As proof, consider that

$$\tilde{U}_{vap} - \tilde{U}_{liq} = \Delta_{vap}\tilde{U} = \Delta_{vap}\tilde{H} - \Delta_{vap}(p\tilde{V})$$

For an ideal gas, $\Delta_{vap}(p\tilde{V}) = RT_{vap}/M$ (SI units J/kg). Since vaporization is endothermic, the first term is positive. The term $RT_{vap}$ is typically smaller. For nitrogen with $T_{vap} \approx 77$ K and $\Delta_{vap}\tilde{H} \approx 6$ kJ/mol (NIST Webook), one has this in units of J/mol.

$$\Delta_{vap}\bar{U} \approx 6000 - 8.3(77) \approx 5400$$

You have to provide this energy to vaporize the liquid. You loose this internal energy when you condense the vapor.

To compare with what you have, take only the gas and condense it to liquid. The internal energy will be less by 9.3 kJ just for the 46 g as below.
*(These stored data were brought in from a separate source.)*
Q: What does r2SCAN meta-GGA give for CsKSeF6 (space group P312)?
A: The formation energy is -2.35 eV/atom.

Q: What does optPBE-vdW give for Ti₂ZnSn (space group I-4m2)?
A: The formation energy is -0.21 eV/atom.

Task: estimate the rMS-RPBEl result for ScAuTe2 (space group R3m).
Answer: formation energy -0.79 eV/atom

Q: What does DFT (PBEsol) give for NaInTe₂ (space group I-42d)?
A: The formation energy is -0.52 eV/atom.

Task: estimate the HSE06 hybrid DFT result for SrAgIn (space group Imm2).
Answer: formation energy -0.41 eV/atom

Q: What does vdW-DF-C09 give for Na2NiZnO4 (space group P2/m) (remark: doubtful: it includes the strain energy of another functional's geometry)?
A: The formation energy is -1.47 eV/atom.

Task: estimate the RPA@r²SCAN result for CsAlSi (space group P-6m2).
Answer: formation energy -0.10 eV/atom

Task: estimate the optB88-vdW result for ZrTaB4 (space group Immm).
Answer: formation energy -0.88 eV/atom

Q: What does RPA@r²SCAN give for VRh (space group P2/m)?
A: The formation energy is -0.42 eV/atom.

Q: What does DFT (PBEsol) give for TaRhPtZn (space group I-4m2)?
A: The formation energy is -0.61 eV/atom.

Q: What does r2SCAN meta-GGA give for In₄Al₂NSb₂As₃ (space group Pm)?
A: The formation energy is -0.21 eV/atom.

Task: estimate the r2SCAN meta-GGA result for Ba₂PbSrO₄ (space group Cmmm).
Answer: formation energy -2.37 eV/atom

Q: What does r²SCAN+SOC give for LaGa3Al (space group I4mm)?
A: The formation energy is -0.53 eV/atom.

Q: What does r²SCAN-L give for Ti₄Fe (space group I4/m)?
A: The formation energy is -0.12 eV/atom.

Task: estimate the r2SCAN meta-GGA result for KLaSrF₆ (space group P3) (remark: doubtful).
Answer: formation energy -4.10 eV/atom

In the lab, BaN2 (C2/c) shows a formation enthalpy of -41 kcal/mol (298 K).
Task: estimate the r2SCAN meta-GGA result for BaN₂ (space group C2/c).
Answer: formation energy -0.66 eV/atom

Task: estimate the vdW-DF3-opt2 result for HfZrTa2V4Ge4 (space group I4mm).
Answer: formation energy -0.54 eV/atom

Q: What does r2SCAN meta-GGA give for Sr₂Pt₂InSi (space group P4mm)?
A: The formation energy is -0.76 eV/atom.

Q: What does AM05 give for VCrPt4 (space group Pmmm) (remark: doubtful: it includes the strain energy of another functional's geometry)?
A: The formation energy is -0.36 eV/atom.

Task: estimate the MS0 result for NbRuRhGa (space group F-43m).
Answer: formation energy -0.55 eV/atom

Task: estimate the BEEF-vdW result for LaGaOSe₂ (space group Pbcm).
Answer: formation energy -1.82 eV/atom

Task: estimate the PET-OMAD-S (machine-learned potential) result for Hf₂Ta₂CN (space group Cmmm).
Answer: formation energy -0.90 eV/atom

Task: estimate the DFT (PBEsol) result for InAlSb2 (space group Pmmn).
Answer: formation energy 0.01 eV/atom

Task: estimate the r2SCAN meta-GGA result for TaNbAg3 (space group Cmcm).
Answer: formation energy 0.30 eV/atom

Q: What does r2SCAN meta-GGA give for NiZnAl (space group P4₂/mmc)?
A: The formation energy is -0.33 eV/atom.

Task: estimate the DFT (PBEsol) result for W7Ir (space group Pm-3).
Answer: formation energy 0.01 eV/atom

Task: estimate the HSE06 hybrid DFT result for Sr2Ni2In5Sn (space group C2).
Answer: formation energy -0.38 eV/atom

Task: estimate the r2SCAN meta-GGA result for InB₄PSb₃As (space group P1).
Answer: formation energy 0.23 eV/atom

Task: estimate the PET-MAD-S 1.6 (machine-learned potential) result for CaAg₂S₂ (space group P-3m1).
Answer: formation energy -1.06 eV/atom

Q: What does PBEsol+D3(BJ) give for Zn₆S₅O (space group Pm) (remark: doubtful: it includes the strain energy of another functional's geometry)?
A: The formation energy is -0.91 eV/atom.

Task: estimate the r2SCAN meta-GGA result for Au2AgZn (space group P4/mmm).
Answer: formation energy -0.16 eV/atom

Task: estimate the DFT-LDA result for Sc₂SeTe₂ (space group R-3m) (remark: doubtful: it includes the strain energy of another functional's geometry).
Answer: formation energy -1.32 eV/atom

$$\Delta_{cond}{U} \approx (46/28)(-5.4) = -9.3$$

This is for a transformation entirely at 1 bar pressure. Changing pressure on an ideal gas does not change its internal energy. It does change however change enthalpy, so the $\Delta(pV)$ term has to be done differently. Basically, you have to do the equivalent of vaporization at 4 bar and then an expansion to 1 bar. The specific difference in your case between liquid at 4 bar and gas at 1 bar is about -4.1 kJ/mol. Without deeper consultation, I might suspect the difference is from the loss at the expansion of the gas since, for real gases or liquids, $U(V,T)$, meaning ultimately also that $\tilde{U}(p,T)$.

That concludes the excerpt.